Friday, February 18, 2011

The New Me

Hello,

Yesterday I had a new experience. I have always bought make-up off the shelf. In a magazine that I got for Christmas a certain brand was recommended as being the best for covering the red in faces. Now I know I have quite a lot of red on my face so I decided to go for it. It is probably incomprehensible to most of you, but it took a bit of courage for me to go to this store that sells this brand because I knew I would not be able to just take the bottle off the shelf myself. Instead I would have to talk to the dreaded salesperson.

I blame all this discomfort on my mother who is not here to defend herself. She was quite timid about talking to people in the stores or returning anything or creating any kind of waves. Somehow I seem to have picked up some, okay maybe a lot of that from her. I was able to convince myself that they would not hurt me; in fact they would want to sell their products to me. Oh no, maybe they would be pushy and I do not like dealing with that. “Oh for heaven’s sake,” I bossed myself, “just do it.”

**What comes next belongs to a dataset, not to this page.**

With DFT-r2SCAN, we obtain for titanium ruthenium aluminum silicide (TiRuAl2Si2) (space group #22) a volume of 14.0 Å³ per atom.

As I approached the counter and before I could veer off in another direction, a nice young woman asked if I needed help. From then on it was really quite painless. I had earlier told Leroy that people have told me that they did not think I wore make up when I never go out without it. What does that mean? It does little good? After this woman had color tested on my face, I asked, “Does it matter if I am wearing make-up?”

“Oh yes, I was probably matching the make-up,” she said, “I did not think you were wearing any.”

Even looking closely at my face under bright lights she could not see it. What does that mean? It blends perfectly, but covers little?

I ended up buying the make-up and a cover up for under the eyes.
Guilt set in as I told Leroy, “I spent more at one time on make-up than I have ever done.”

I wailed, “Maybe it is more than I have spent when you add them all together.”

“How do I look?” I wanted to know.

After scrutinizing my face, Leroy pronounced it very good.

I relaxed and felt better. I too thought it was very nice, but it helps to have some affirmation.

Maybe I had been spending far too much because the make-up was not doing for me what I wanted it to do? Even make-up and self esteem are complicated issues.